» **What the task asks**
Write out each line of the entries exactly, starting at the first and finishing with the line that contains "SrAs2O6 [P-31m] /".
Segment Start: Excerpted data
Calculated properties

Ni3Ga4B3O15 [P1] / PBE+U / maximum site-projected spin moment 1.820 μB
magnesium rhodium phosphide (MgRh6P4) [P-6m2], biaxial ε_∥ = +2%, (0001) plane / PET-MAD-S 1.6 (machine-learned potential) / average volume per atom 13.9 Å³/atom; vs measured: unstrained MgRh6P4 (P-6m2): volume = 13.69 Å³/atom (diffraction)
Cd6SSe5 [P3m1] / AM05 / average volume per atom 27.6 Å³/atom
B3SbN2As2 [P3m1] / DFT (LDA) / heat of formation 0.11 eV/atom
SnGe5 [P3m1], at 3 GPa / TPSS / theoretical bandgap 0.00 eV
Co3NiCu2 [Cm], +1% uniaxial strain along [010] / DFT-PBE / theoretical bandgap 0.00 eV
WMo3S7Se [P3m1], +1% biaxial strain in the (0001) plane / PBE+D3(BJ) / a 3.197 Å / c-axis lattice parameter 24.28 Å / mass density 5.987 g/cm³ / mean nearest-neighbour distance 2.419 Å / smallest first-neighbour distance of molybdenum 2.401 Å / distance from Mo to its farthest first-shell neighbor 2.519 Å
vanadium selenide (VSe) [Cmcm], P = 8 GPa / mBJ / maximum site-projected spin moment 2.172 μB
hafnium titanium nitride (HfTi5N6) [P-6m2], same cell size and shape as HfZr5N6 / DFT-PBEsol / density of states within about 0.4 eV of the Fermi energy 0.470 states/eV per atom
SrHfBi2Sb2 [Aem2], +3% biaxial strain in the (100) plane / DFT-PBEsol (remark: doubtful) / ΔE vs. the undeformed cell 16.40 meV/atom
Ni3Cu3Sn2 [Pm] / DFT (LDA) / average volume per atom 12.6 Å³/atom
MoB2 [P6/mmm], on the lattice of VB2 / DFT (r2SCAN) / θ_D from the mean sound velocity 898.0 K; vs measured: unstrained MoB2 (phase not stated): Debye temperature = 534 K (calorimetric, low-temperature heat capacity)
CuAu-I ordered GaInAs2 [P-4m2], +1% biaxial strain in the (001) plane / r²SCAN0 / theoretical minimum direct band gap 1.543 eV; vs measured: unstrained Ga0.5In0.5As (alloy, F-43m): band gap = 0.75 eV
Al [Fm-3m] / DFT-PBE / C44 34.32 GPa; vs measured: C44 = 28 GPa (fcc, single crystal, 300 K, literature measurements)
SrAs2O6 [P-31m] / DFT-PBEsol / mass density 4.894 g/cm³ / mean nearest-neighbour distance 1.927 Å / a 4.902 Å / c-axis lattice parameter 5.437 Å / average distance from the Sr site to its 6 nearest neighbors 2.510 Å; vs measured: a = 4.85, c = 5.41 Å (PbSb2O6 type)
YHfZr3AlN2 [P3m1], P = 10 GPa / MACE-MPA-0 (machine-learned potential) / average volume per atom 16.6 Å³/atom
Segment End: Excerpted data
» **Expected output**
Calculated properties

Ni3Ga4B3O15 [P1] / PBE+U / maximum site-projected spin moment 1.820 μB
magnesium rhodium phosphide (MgRh6P4) [P-6m2], biaxial ε_∥ = +2%, (0001) plane / PET-MAD-S 1.6 (machine-learned potential) / average volume per atom 13.9 Å³/atom; vs measured: unstrained MgRh6P4 (P-6m2): volume = 13.69 Å³/atom (diffraction)
Cd6SSe5 [P3m1] / AM05 / average volume per atom 27.6 Å³/atom
B3SbN2As2 [P3m1] / DFT (LDA) / heat of formation 0.11 eV/atom
SnGe5 [P3m1], at 3 GPa / TPSS / theoretical bandgap 0.00 eV
Co3NiCu2 [Cm], +1% uniaxial strain along [010] / DFT-PBE / theoretical bandgap 0.00 eV
WMo3S7Se [P3m1], +1% biaxial strain in the (0001) plane / PBE+D3(BJ) / a 3.197 Å / c-axis lattice parameter 24.28 Å / mass density 5.987 g/cm³ / mean nearest-neighbour distance 2.419 Å / smallest first-neighbour distance of molybdenum 2.401 Å / distance from Mo to its farthest first-shell neighbor 2.519 Å
vanadium selenide (VSe) [Cmcm], P = 8 GPa / mBJ / maximum site-projected spin moment 2.172 μB
hafnium titanium nitride (HfTi5N6) [P-6m2], same cell size and shape as HfZr5N6 / DFT-PBEsol / density of states within about 0.4 eV of the Fermi energy 0.470 states/eV per atom
SrHfBi2Sb2 [Aem2], +3% biaxial strain in the (100) plane / DFT-PBEsol (remark: doubtful) / ΔE vs. the undeformed cell 16.40 meV/atom
Ni3Cu3Sn2 [Pm] / DFT (LDA) / average volume per atom 12.6 Å³/atom
MoB2 [P6/mmm], on the lattice of VB2 / DFT (r2SCAN) / θ_D from the mean sound velocity 898.0 K; vs measured: unstrained MoB2 (phase not stated): Debye temperature = 534 K (calorimetric, low-temperature heat capacity)
CuAu-I ordered GaInAs2 [P-4m2], +1% biaxial strain in the (001) plane / r²SCAN0 / theoretical minimum direct band gap 1.543 eV; vs measured: unstrained Ga0.5In0.5As (alloy, F-43m): band gap = 0.75 eV
Al [Fm-3m] / DFT-PBE / C44 34.32 GPa; vs measured: C44 = 28 GPa (fcc, single crystal, 300 K, literature measurements)
SrAs2O6 [P-31m] / DFT-PBEsol / mass density 4.894 g/cm³ / mean nearest-neighbour distance 1.927 Å / a 4.902 Å / c-axis lattice parameter 5.437 Å / average distance from the Sr site to its 6 nearest neighbors 2.510 Å; vs measured: a = 4.85, c = 5.41 Å (PbSb2O6 type)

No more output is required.